Stochastic Power Modeling and Constrained MDP Optimization for On-Device SLM Inference
📄 [ICASSP 2026 Submission] — In Review
This research introduces a stochastic and interpretable framework for sustainable on-device inference of small language models (SLMs) under strict energy and hardware constraints. By capturing fine-grained CPU/GPU power dynamics and optimizing inference scheduling with constrained MDPs, the work provides a principled foundation for adaptive, resource-aware AI at the edge.
Problem and Motivation
Running SLMs locally on smartphones, laptops, or IoT nodes promises low-latency and privacy-preserving AI services, but these devices face finite battery budgets and strict power caps.
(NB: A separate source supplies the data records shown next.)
GGA-PBEsol run on thortveitite-type lutetium pyrosilicate finished: low-frequency dielectric constant = 8.9
PET-OMat-S (machine-learned potential) run on rhombohedral HfCo3 [#166] finished: heat of formation = -0.22 eV/atom
CHGNet 0.3.0 (machine-learned potential) run on cubic CoAl3 [#221], ε_[111] = -1.5%, uniaxial finished: atomic volume = 13.7 Å3/atom
GGA-PBE run on CdCr2O4 [Fd-3m], on the lattice of CoCr2O4 finished: max. atomic spin moment m_s = 2.830 Bohr magnetons
PBEsol+D3(BJ) run on Cu3AsS4 [Pmn21], -1.6% biaxial strain in the (001) plane finished: atomic volume = 17.1 Å3/atom [experimental value: unstrained Cu3AsS4 (Pmn21): volume 18.37 Å³/atom (diffraction)]
GGA-PBE run on orthorhombic Sr2ZrO4 [#55], -1% biaxial strain parallel to (010) finished: atomic volume = 15.2 Å3/atom
revTPSS run on CsCl-type ZrRh finished: calculated band gap = 0.00 eV [experimental value: ZrRh (phase not stated): band gap 0 eV (a metal, no gap)]
SevenNet-0 (machine-learned potential) run on CoPt2NiSi2 [R3m], at 10 GPa (remark: doubtful: it relaxed to a cell whose proportions differ from the given one's by over 8%) finished: atomic volume = 13.2 Å3/atom
PBE+D3(BJ) run on NaCl-type cesium fluoride (remark: without LO-TO splitting) finished: highest phonon wavenumber at q = 0 (without LO–TO splitting) = 112 1/cm [experimental value: CsF (Fm-3m): highest zone-centre phonon 127 cm⁻¹ (film, far-infrared transmission)]
LDA run on trigonal Tl4Ga4S3Se5 [#156], -2% biaxial strain parallel to (0001) finished: atomic volume = 24.5 Å3/atom
GGA-PBEsol run on tetragonal strontium diazenide (SrN2) [#139] (remark: without LO-TO splitting) finished: highest phonon wavenumber at q = 0 (without LO–TO splitting) = 1556 1/cm
r²SCAN run on orthorhombic zinc silicon phosphide (ZnSiP2) [#40] finished: heat of formation = -0.33 eV/atom [experimental value: ZnSiP2 (I-42d): formation enthalpy -123.9 kJ/mol]
PET-OMat-S (machine-learned potential) run on wurtzite GaN [P63mc], +1% uniaxial strain along [1-100] (remark: without LO-TO splitting) finished: highest phonon wavenumber at q = 0 (without LO–TO splitting) = 667 1/cm [experimental value: unstrained GaN (P63mc): highest zone-centre phonon 692 cm⁻¹ (300 K, inelastic x-ray scattering)]
GGA-PBEsol run on LuYAl2O6 [P-3m1] finished: calculated minimum direct energy gap = 3.732 eV
GGA-PBEsol run on orthorhombic Nb2Ti2CN3 [#65] finished: heat of formation = -1.40 eV/atom
LAK run on rhombohedral TaNbCN [#160] finished: atomic volume = 11.5 Å3/atom
SevenNet-0 (machine-learned potential) run on tetragonal Ba6ZrSnO2 [#123] finished: lowest ω_opt(Γ) (< 0 if imaginary) = 35.41 1/cm
PBE+D3(BJ) run on orthorhombic Hg3Sb [#47], at 2 GPa finished: density of states N(E) averaged over approximately E_F ± 0.2 eV = 0.424 states/eV per atom, average Fermi velocity = 9.220 10⁵ m/s
PET-OMAD-S (machine-learned potential) run on orthorhombic ordered Zr0.5Ti0.5H [#47] finished: atomic volume = 11.3 Å3/atom
r²SCAN run on orthorhombic Ti2CuAl [#65] finished: density of states N(E) averaged over approximately E_F ± 0.2 eV = 0.922 states/eV per atom, average Fermi velocity = 3.200 10⁵ m/s
GGA-PBEsol run on ω-titanium finished: atomic volume = 16.5 Å3/atom [experimental value: Ti (P63/mmc): volume 17.64 Å³/atom (diffraction)]
GGA-PBE run on tetragonal vanadium monoxide (VO) [#139], at 4 GPa finished: (V − V_0)/V_0 = -2.092 %
r²SCAN run on orthorhombic CaPbV2O6 [#38] finished: magnetic moment per atom = 0.00 μB per atom
MACE-MPA-0 (machine-learned potential) run on In2GaAlSb4 [Cm], +4.5% biaxial strain in the (001) plane finished: atomic volume = 34.3 Å3/atom
PBE+U run on trirutile nickel tantalate finished: heat of formation = -2.91 eV/atom
LDA run on orthorhombic HgCdSSe [#25] finished: atomic volume = 26.2 Å3/atom
GGA-PBE run on LuFePt [Imma], on the lattice of GdFePt finished: density of states N(E) averaged over approximately E_F ± 0.2 eV = 0.708 states/eV per atom, spin polarisation in the vicinity of the Fermi level = -38.81 %, max. atomic spin moment m_s = 2.535 Bohr magnetons
r²SCAN run on orthorhombic ordered Sn0.2Ge0.1Si0.7 [#44] (remark: doubtful: the gap is so narrow that the bands may be crossed or inverted) finished: calculated minimum direct energy gap = 0.090 eV
LDA run on monoclinic CdCrSi [#5] (remark: doubtful: it includes the strain energy of another functional's geometry) finished: heat of formation = 0.21 eV/atom
MACE-MPA-0 (machine-learned potential) run on spinel V3O4, -1.2% biaxial strain parallel to (001) finished: atomic volume = 11.4 Å3/atom
PET-OMAD-S (machine-learned potential) run on tetragonal ScGeSbTe4 [#119] finished: lowest ω_opt(Γ) (< 0 if imaginary) = -61.42 1/cm
TPSS run on GeCrTe3, ultrathin sheet, under an in-plane biaxial strain of +3.6% finished: electron affinity = 4.58 eV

## In$_{3}$BN$_{3}$P (P3m1)
N12 results
volume: 14.5 Å³/atom

## Mg$_{2}$CdZnTe$_{4}$ (I-42m)
DFT (PBEsol) results
elastic constant C13: 34.24 GPa
elastic constant C33: 52.64 GPa
elastic constant C44: 19.08 GPa
Poisson's ratio (Hill average): 0.341
longitudinal speed of sound in a polycrystal: 3.537 km/s
transverse speed of sound in a polycrystal: 1.737 km/s

## PdNi$_{3}$Si$_{4}$ (Amm2), (100) biaxial strain, ε = +1%
DFT (r2SCAN) results
longest distance from Si to its first shell of neighbours: 2.929 Å
strain normal to the (100) plane: -1.359 %

## InAl$_{2}$NP$_{2}$ (Cm)
SevenNet-0 (machine-learned potential) results
remark: without LO-TO splitting
highest zone-center phonon frequency: 573 cm-1

## Mg$_{3}$SnS$_{4}$ (P4/mmm)
hybrid DFT (HSE06) results
remark: without LO-TO splitting
highest zone-center phonon frequency: 319 cm-1

## SrK$_{2}$SiS$_{3}$Se (P1)
hybrid DFT (HSE06) results
volume: 27.2 Å³/atom

## HfSn$_{2}$S$_{6}$ (R-3), pressurized to 2 GPa
r²SCAN+rVV10 results
volume: 21.8 Å³/atom

## CsRb$_{2}$InBr$_{3}$Cl (Pm)
DFT (r2SCAN) results
remark: without LO-TO splitting
highest zone-center phonon frequency: 136 cm-1

## VMo$_{2}$AlN$_{4}$ (P3m1)
MS1 results
remark: doubtful: it includes the strain energy of another functional's geometry
formation energy: -0.60 eV/atom

## AgCu$_{2}$SbTe$_{4}$ (I-42m)
PET-MAD-S 1.6 (machine-learned potential) results
lowest optical phonon at the zone centre (negative if imaginary): 28.38 cm⁻¹
mean lattice thermal conductivity at 300 K: 1.509 W/(m K)
lattice thermal conductivity across the c axis at 300 K: 1.755 W/(m K)
lattice thermal conductivity along the c axis at 300 K: 1.018 W/(m K)
mean lattice thermal conductivity at 300 K with a single isotope of each element: 1.515 W/(m K)

## CaLaCoCu (Amm2), fixed CaLaIrCu cell
DFT (PBEsol) results
density of states within about 0.2 eV of the Fermi level: 0.803 states/eV per atom
mean Fermi velocity: 2.829 10⁵ m/s

## WPt2 (I4/mmm), on the lattice of TaPt2
hybrid DFT (HSE06) results
density of states within about 0.2 eV of the Fermi level: 0.271 states/eV per atom
mean Fermi velocity: 2.994 10⁵ m/s

## Nb$_{3}$V$_{3}$Ir$_{2}$ (R32)
DFT (r2SCAN) results
volume: 15.3 Å³/atom

## Ba2Er2O5 (C2/m), +2.25% biaxial strain in the (010) plane
rigid-ion Morse (force field) results
energy relative to the unstrained cell: 7.474 meV/atom
mean in-plane stress, positive in tension: 2.980 GPa

## In$_{2}$Al$_{3}$As$_{3}$Bi$_{2}$ (Imm2), fixed In$_{2}$Al$_{3}$As$_{3}$Sb$_{2}$ cell
DFT (PBEsol) results
remark: without LO-TO splitting
highest zone-center phonon frequency: 342 cm-1

## Ti6MoWGe4 (C2/m)
vdW-DF3-opt2 results
calculated band gap: 0.00 eV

Computed values

reaction Mo(PhEt)2* → Mo(cyclo[C(CHCH3)CHCHCHCHCH])(PhEt)* + H* on Mo(110) precovered with 9.1 O per nm², 1.75 nm² cell, PhEt: ethylbenzene | rev-vdW-DF2 (remark: this method missed its lab check on clean surfaces' barriers; it binds differently on the clean surface; the clean surface's cell may differ in width) | energy of the transition state less that on the clean surface, both relative to the gas 0.76 eV
reaction Ru(dmbd)(CO)3* → Ru(CH3C(CH)C(CH2)CH3)(CO)3* + H* on Ru(0001) precovered with 10.1 H per nm², 1.59 nm² cell, dmbd: 2,3-dimethylbutadiene | r2SCAN+rVV10//rev-vdW-DF2 (remark: the same calculation in rev-vdW-DF2 missed its lab check on clean surfaces' barriers; the search may have missed a lower arrangement of the layer; it binds differently on the clean surface) | energy of the transition state less that on the clean surface, both relative to the gas 1.25 eV
the reaction CH3OH* → CH3O* + H* on Rh(111) precovered with 3.0 CH2CHCH2 per nm², 1.01 nm² cell | rev-vdW-DF2 (remark: this method missed its lab check on clean surfaces' barriers; it binds differently on the clean surface) | energy of the transition state less that on the clean surface, both relative to the gas 0.01 eV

First-principles data

Calculations on the recoil ejection of Cl from the surface of Si(100)-(2×1), with one H on each dimer atom, then modified (added HCl: 0.8 per nm²) (kick along the outward normal to the Cl atom, which has 1 Cl-Si bond to the surface and is outermost, 1.18 nm² cell at 0 K) with r2SCAN yield a Cl–Si bond length to the surface before the recoil of 2.08 Å and an atoms-in-molecules (AIM) charge on the kicked Cl before the impulse of -0.76 e.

Q: What does PBEsol give for Zn4As2IBr (I-4)?
A: The cell volume per atom is 25.5 Å³/atom.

Simulation summary

According to r2SCAN meta-GGA, BaUO4 (space group Pbcm) has a stiffness matrix element C44 of 40.6 GPa, a stiffness matrix element C55 of 43.3 GPa and a stiffness matrix element C66 of 21.7 GPa.
According to r2SCAN+U, Ca2MoO4F (space group C2/m) has a stiffness matrix element C44 of 58.6 GPa, a stiffness matrix element C55 of 94.0 GPa, a stiffness matrix element C66 of 80.2 GPa, a stiffness matrix element C15 of 28.5 GPa, a stiffness matrix element C25 of 30.4 GPa and a stiffness matrix element C35 of 24.7 GPa.
At the r2SCAN meta-GGA level, orthorhombic Gd₂RbF₇ (space group Cmmm, #65) shows a stiffness matrix element C11 of 136 GPa, a stiffness matrix element C12 of 36.9 GPa, a stiffness matrix element C13 of 12.5 GPa, a stiffness matrix element C22 of 88.5 GPa, a stiffness matrix element C23 of 11.6 GPa and a stiffness matrix element C33 of 153 GPa.
According to r2SCAN meta-GGA, monoclinic MgCuBaF₇ (space group P2₁/c, #14) has a stiffness matrix element C11 of 93.8 GPa, a stiffness matrix element C12 of 50.6 GPa, a stiffness matrix element C13 of 45.2 GPa, a stiffness matrix element C22 of 106 GPa, a stiffness matrix element C23 of 41.6 GPa and a stiffness matrix element C33 of 130 GPa.
At the r2SCAN+rVV10 level, C12H8CoN4 (space group C2/c) shows a stiffness matrix element C11 of 212 GPa, a stiffness matrix element C12 of 8.4 GPa, a stiffness matrix element C13 of 7.6 GPa, a stiffness matrix element C22 of 9.2 GPa, a stiffness matrix element C23 of 8.3 GPa and a stiffness matrix element C33 of 25.8 GPa.
At the r2SCAN+U level, CsMn4O8 (space group C2/m) shows a stiffness matrix element C44 of 4.7 GPa, a stiffness matrix element C55 of 5.1 GPa, a stiffness matrix element C66 of 69.7 GPa, a stiffness matrix element C15 of 1.8 GPa, a stiffness matrix element C25 of -1.0 GPa and a stiffness matrix element C35 of 1.7 GPa.
According to r2SCAN meta-GGA, orthorhombic RuHfSi (space group Ima2, #46) has a stiffness matrix element C11 of 321 GPa, a stiffness matrix element C12 of 146 GPa, a stiffness matrix element C13 of 154 GPa, a stiffness matrix element C22 of 375 GPa, a stiffness matrix element C23 of 132 GPa and a stiffness matrix element C33 of 375 GPa.
At the r2SCAN meta-GGA level, monoclinic PdCuP₂O₇ (space group C2/c, #15) shows a stiffness matrix element C44 of 75.0 GPa, a stiffness matrix element C55 of 46.7 GPa, a stiffness matrix element C66 of 44.4 GPa, a stiffness matrix element C15 of -9.9 GPa, a stiffness matrix element C25 of 19.1 GPa and a stiffness matrix element C35 of 19.6 GPa.
According to r2SCAN meta-GGA, tetragonal Pt₂IrFe₅ (space group I4/mmm, #139) has a stiffness matrix element C11 of 322 GPa, a stiffness matrix element C12 of 125 GPa, a stiffness matrix element C13 of 196 GPa, a stiffness matrix element C33 of 225 GPa, a stiffness matrix element C44 of 91.1 GPa and a stiffness matrix element C66 of 64.2 GPa.
At the r2SCAN meta-GGA level, tetragonal Ru₂Ti₃ (space group P4/mmm, #123) shows a stiffness matrix element C11 of 385 GPa, a stiffness matrix element C12 of 102 GPa, a stiffness matrix element C13 of 110 GPa, a stiffness matrix element C33 of 308 GPa, a stiffness matrix element C44 of 88.0 GPa and a stiffness matrix element C66 of 73.7 GPa.
At the r2SCAN meta-GGA level, tetragonal AlTaIr₂ (space group I4/mmm, #139) shows a stiffness matrix element C11 of 369 GPa, a stiffness matrix element C12 of 252 GPa, a stiffness matrix element C13 of 194 GPa, a stiffness matrix element C33 of 457 GPa, a stiffness matrix element C44 of 99.3 GPa and a stiffness matrix element C66 of 211 GPa.
At the r2SCAN meta-GGA level, monoclinic In₂AgSr₈ (space group C2/m, #12) shows a stiffness matrix element C46 of 2.6 GPa.
At the r2SCAN+rVV10 level, orthorhombic CuLaBaSeS₂ (space group Cmcm, #63) (remark: elastically unstable) shows a stiffness matrix element C11 of 111 GPa, a stiffness matrix element C12 of 36.5 GPa, a stiffness matrix element C13 of 19.9 GPa, a stiffness matrix element C22 of 62.4 GPa, a stiffness matrix element C23 of 28.6 GPa and a stiffness matrix element C33 of 91.7 GPa.
At the r2SCAN meta-GGA level, monoclinic In₃Rh₂La₃ (space group C2/m, #12) shows a stiffness matrix element C46 of -1.3 GPa.
At the r2SCAN meta-GGA level, tetragonal Pt₄PdMnAs (space group P4/mmm, #123) shows a stiffness matrix element C11 of 281 GPa, a stiffness matrix element C12 of 182 GPa, a stiffness matrix element C13 of 155 GPa, a stiffness matrix element C33 of 264 GPa, a stiffness matrix element C44 of 72.0 GPa and a stiffness matrix element C66 of 115 GPa.
At the r2SCAN meta-GGA level, tetragonal Al₄RhNi₃ (space group P4/mmm, #123) shows a stiffness matrix element C11 of 271 GPa, a stiffness matrix element C12 of 144 GPa, a stiffness matrix element C13 of 146 GPa, a stiffness matrix element C33 of 263 GPa, a stiffness matrix element C44 of 131 GPa and a stiffness matrix element C66 of 129 GPa.
According to r2SCAN meta-GGA, tetragonal Pt₂LaGeSi (space group P4/nmm, #129) has a stiffness matrix element C11 of 218 GPa, a stiffness matrix element C12 of 84.8 GPa, a stiffness matrix element C13 of 125 GPa, a stiffness matrix element C33 of 202 GPa, a stiffness matrix element C44 of 63.5 GPa and a stiffness matrix element C66 of 25.4 GPa.
According to r2SCAN meta-GGA, tetragonal Au₂Ta₃ (space group I4/mmm, #139) has a stiffness matrix element C11 of 274 GPa, a stiffness matrix element C12 of 206 GPa, a stiffness matrix element C13 of 161 GPa, a stiffness matrix element C33 of 298 GPa, a stiffness matrix element C44 of 86.9 GPa and a stiffness matrix element C66 of 127 GPa.
At the r2SCAN meta-GGA level, orthorhombic AuMg₄Ba (space group Pmma, #51) shows a stiffness matrix element C44 of 23.0 GPa, a stiffness matrix element C55 of 14.1 GPa and a stiffness matrix element C66 of 31.7 GPa.
At the r2SCAN meta-GGA level, tetragonal CuAg₂PS₄ (space group I-4, #82) shows a stiffness matrix element C11 of 89.7 GPa, a stiffness matrix element C12 of 63.4 GPa, a stiffness matrix element C13 of 57.3 GPa, a stiffness matrix element C33 of 73.6 GPa, a stiffness matrix element C44 of 11.8 GPa and a stiffness matrix element C66 of 22.8 GPa.
At the r2SCAN meta-GGA level, tetragonal CoMoHf₂ (space group P4/mmm, #123) shows a stiffness matrix element C11 of 234 GPa, a stiffness matrix element C12 of 135 GPa, a stiffness matrix element C13 of 98.8 GPa, a stiffness matrix element C33 of 265 GPa, a stiffness matrix element C44 of 65.0 GPa and a stiffness matrix element C66 of 71.0 GPa.
According to r2SCAN meta-GGA, CaNiIn (space group C2/m) has a stiffness matrix element C44 of 38.0 GPa, a stiffness matrix element C55 of 23.3 GPa, a stiffness matrix element C66 of 46.3 GPa, a stiffness matrix element C15 of 9.1 GPa, a stiffness matrix element C25 of 8.3 GPa and a stiffness matrix element C35 of -9.8 GPa.
According to r2SCAN meta-GGA, HfZrCu4Al2 (space group P-6m2) has a stiffness matrix element C11 of 251 GPa, a stiffness matrix element C12 of 94.3 GPa, a stiffness matrix element C13 of 85.4 GPa, a stiffness matrix element C33 of 250 GPa and a stiffness matrix element C44 of 76.7 GPa.
At the r2SCAN meta-GGA level, orthorhombic AlZr₃O (space group Cmcm, #63) shows a stiffness matrix element C11 of 219 GPa, a stiffness matrix element C12 of 120 GPa, a stiffness matrix element C13 of 105 GPa, a stiffness matrix element C22 of 215 GPa, a stiffness matrix element C23 of 92.9 GPa and a stiffness matrix element C33 of 250 GPa.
OFR2 gives a neutral V$_\text{Ni}$ center (11-fold site) in LaPdNi$_{4}$ (Cmmm) (36-atom cell, from the pure elements) (remark: doubtful: it includes the strain energy of another functional's geometry) an E$_{f}$ of 0.9 eV.

r2SCAN meta-GGA predicts that a neutral V$_\text{Rh}$ center in Ca$_{6}$RhPt (P-31c) (32-atom cell, from the pure elements) has an E$_{f}$ of 1.0 eV.

HSE06 hybrid DFT gives a neutral Cu vacancy in AuCu2Sn3 (R-3c) (24-atom cell, from the pure elements) (remark: doubtful: it includes the strain energy of another functional's geometry) an E$_{f}$ of 0.4 eV.

r2SCAN+rVV10 predicts that a neutral Si$_\text{Fe}$ center (site 3 of 6) in Fe$_{14}$CoSi (Cmmm) (32-atom cell, from the pure elements) has an E$_{f}$ of -0.9 eV.

SOGGA11 gives a neutral V$_\text{As}$ center (8-fold site) in Ba$_{2}$Cd$_{2}$As$_{3}$ (C2/m) (42-atom cell, from the pure elements) (remark: doubtful: it includes the strain energy of another functional's geometry) an E$_{f}$ of 1.4 eV.

r2SCAN+D3(BJ) gives a neutral V$_\text{Al}$ center (next to 8 Al and 4 Ta) in TiTaAl$_{4}$ (I-4m2) (24-atom cell, from the pure elements) an E$_{f}$ of 1.8 eV.

r2SCAN meta-GGA gives a neutral V$_\text{Ni}$ center (next to 6 Cu and 6 Ni) in Ni$_{7}$Cu$_{2}$ (P-31m) (27-atom cell, Ni-rich) an E$_{f}$ of 1.2 eV.

HSE06 hybrid DFT predicts that a neutral H$_\text{i}$ center in Ag$_{3}$GaAl$_{2}$ (Pmmn) (24-atom cell, from the pure elements) (remark: doubtful: it includes the strain energy of another functional's geometry) has an E$_{f}$ of 0.9 eV.

DFT (PBEsol) gives a neutral H$_\text{i}$ center in Sr$_{6}$ZnIn (C2/m) (32-atom cell, from the pure elements) an E$_{f}$ of -0.7 eV.

DFT-LDA gives a neutral S$_\text{Se}$ center (site 2 of 4) in Sn$_{4}$S$_{3}$Se$_{4}$Te (Pm) (24-atom cell, from the pure elements) an E$_{f}$ of -0.2 eV.

vdW-DF2 gives a neutral Sr interstitial in Cs2SrCdCl6 (Fm-3m) (30-atom cell, from the pure elements) (remark: doubtful: it includes the strain energy of another functional's geometry) an E$_{f}$ of 2.2 eV.

DFT (PBEsol) predicts that a neutral Y-on-Al antisite in Y3CuGa2Al3 (P31m) (27-atom cell, from the pure elements) has an E$_{f}$ of 1.6 eV.

HSE06 hybrid DFT gives a neutral K interstitial in Rb2KYF6 (P21/c) (40-atom cell, from the pure elements) (remark: doubtful: it includes the strain energy of another functional's geometry) an E$_{f}$ of 2.8 eV.

r2SCAN meta-GGA predicts that a neutral V$_\text{Si}$ center in Co$_{9}$B$_{2}$Si$_{4}$ (I-42m) (30-atom cell, from the pure elements) has an E$_{f}$ of 3.0 eV.

r2SCAN meta-GGA gives a neutral V$_\text{O}$ center (site 2 of 4) in Al$_{2}$TaNbO$_{8}$ (C2) (24-atom cell, from the pure elements) an E$_{f}$ of 5.8 eV.

r2SCAN meta-GGA predicts that a neutral S$_\text{Hg}$ center (site 2 of 3) in MgCdHg$_{6}$S$_{8}$ (P-42m) (32-atom cell, from the pure elements) has an E$_{f}$ of 2.1 eV.

BEEF-vdW gives a neutral Al$_\text{Ca}$ center in Ca$_{2}$Ag$_{3}$Ga$_{4}$Al (P-4m2) (30-atom cell, from the pure elements) (remark: doubtful: it includes the strain energy of another functional's geometry) an E$_{f}$ of 2.2 eV.

HSE06 hybrid DFT predicts that a neutral Fe$_\text{Pt}$ center (next to 4 Fe and 8 Pt) in Fe$_{4}$Pt$_{5}$Ni$_{4}$ (P-1) (26-atom cell, from the pure elements) (remark: doubtful: it includes the strain energy of another functional's geometry) has an E$_{f}$ of 0.0 eV.

rSCAN gives a neutral V$_\text{Si}$ center (site 5 of 7) in Sn$_{5}$Si$_{7}$ (Pmm2) (24-atom cell, Sn-rich) (remark: doubtful: it includes the strain energy of another functional's geometry) an E$_{f}$ of 2.6 eV.

rev-vdW-DF2 predicts that a neutral V$_\text{Sn}$ center in Mg$_{7}$InSn$_{2}$ (I4/mmm) (30-atom cell, from the pure elements) (remark: doubtful: it includes the strain energy of another functional's geometry) has an E$_{f}$ of 1.6 eV.

DFT (PBEsol) gives a neutral Ni$_\text{Zn}$ center (next to 4 Fe and 8 Zn) in FeNiZn$_{2}$ (P4mm) (32-atom cell, from the pure elements) an E$_{f}$ of -0.3 eV.

HSE06 hybrid DFT gives a neutral Si vacancy (next to 2 Ir and 7 Ti) in Ti3Ir2Si3 (Cmcm) (48-atom cell, from the pure elements) (remark: doubtful: it includes the strain energy of another functional's geometry) an E$_{f}$ of 4.0 eV.

r2SCAN meta-GGA predicts that a neutral V$_\text{Sc}$ center (site 1 of 2) in Sc$_{2}$PBi (R3m) (28-atom cell, from the pure elements) has an E$_{f}$ of 3.1 eV.

HSE06 hybrid DFT gives a neutral Ir vacancy in LaTi2Ir2 (I4/mmm) (25-atom cell, from the pure elements) (remark: doubtful: it includes the strain energy of another functional's geometry) an E$_{f}$ of 4.1 eV.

Traditional energy models fail to capture the stochastic, phase-wise CPU/GPU behaviors of SLM inference, making them unsuitable for multi-task adaptive deployment.
Technical Contributions
1. HSMM-Based Energy Modeling
- Conducted fine-grained power measurements of Gemma2-2B and Qwen3-4B on MT-Bench.
- Modeled CPU and GPU traces separately with Hidden Semi-Markov Models (HSMMs):
- GPU: ramp-up, plateau, decay phases.
- CPU: low-load and high-load bursts.
- Achieved higher fidelity than HMM and TCN baselines in predicting power fluctuations.
2. Constrained MDP Formulation
- Defined a CMDP where each inference task selects an SLM configuration (model + quantization).
- State: remaining energy budget.
- Actions: candidate SLM setups.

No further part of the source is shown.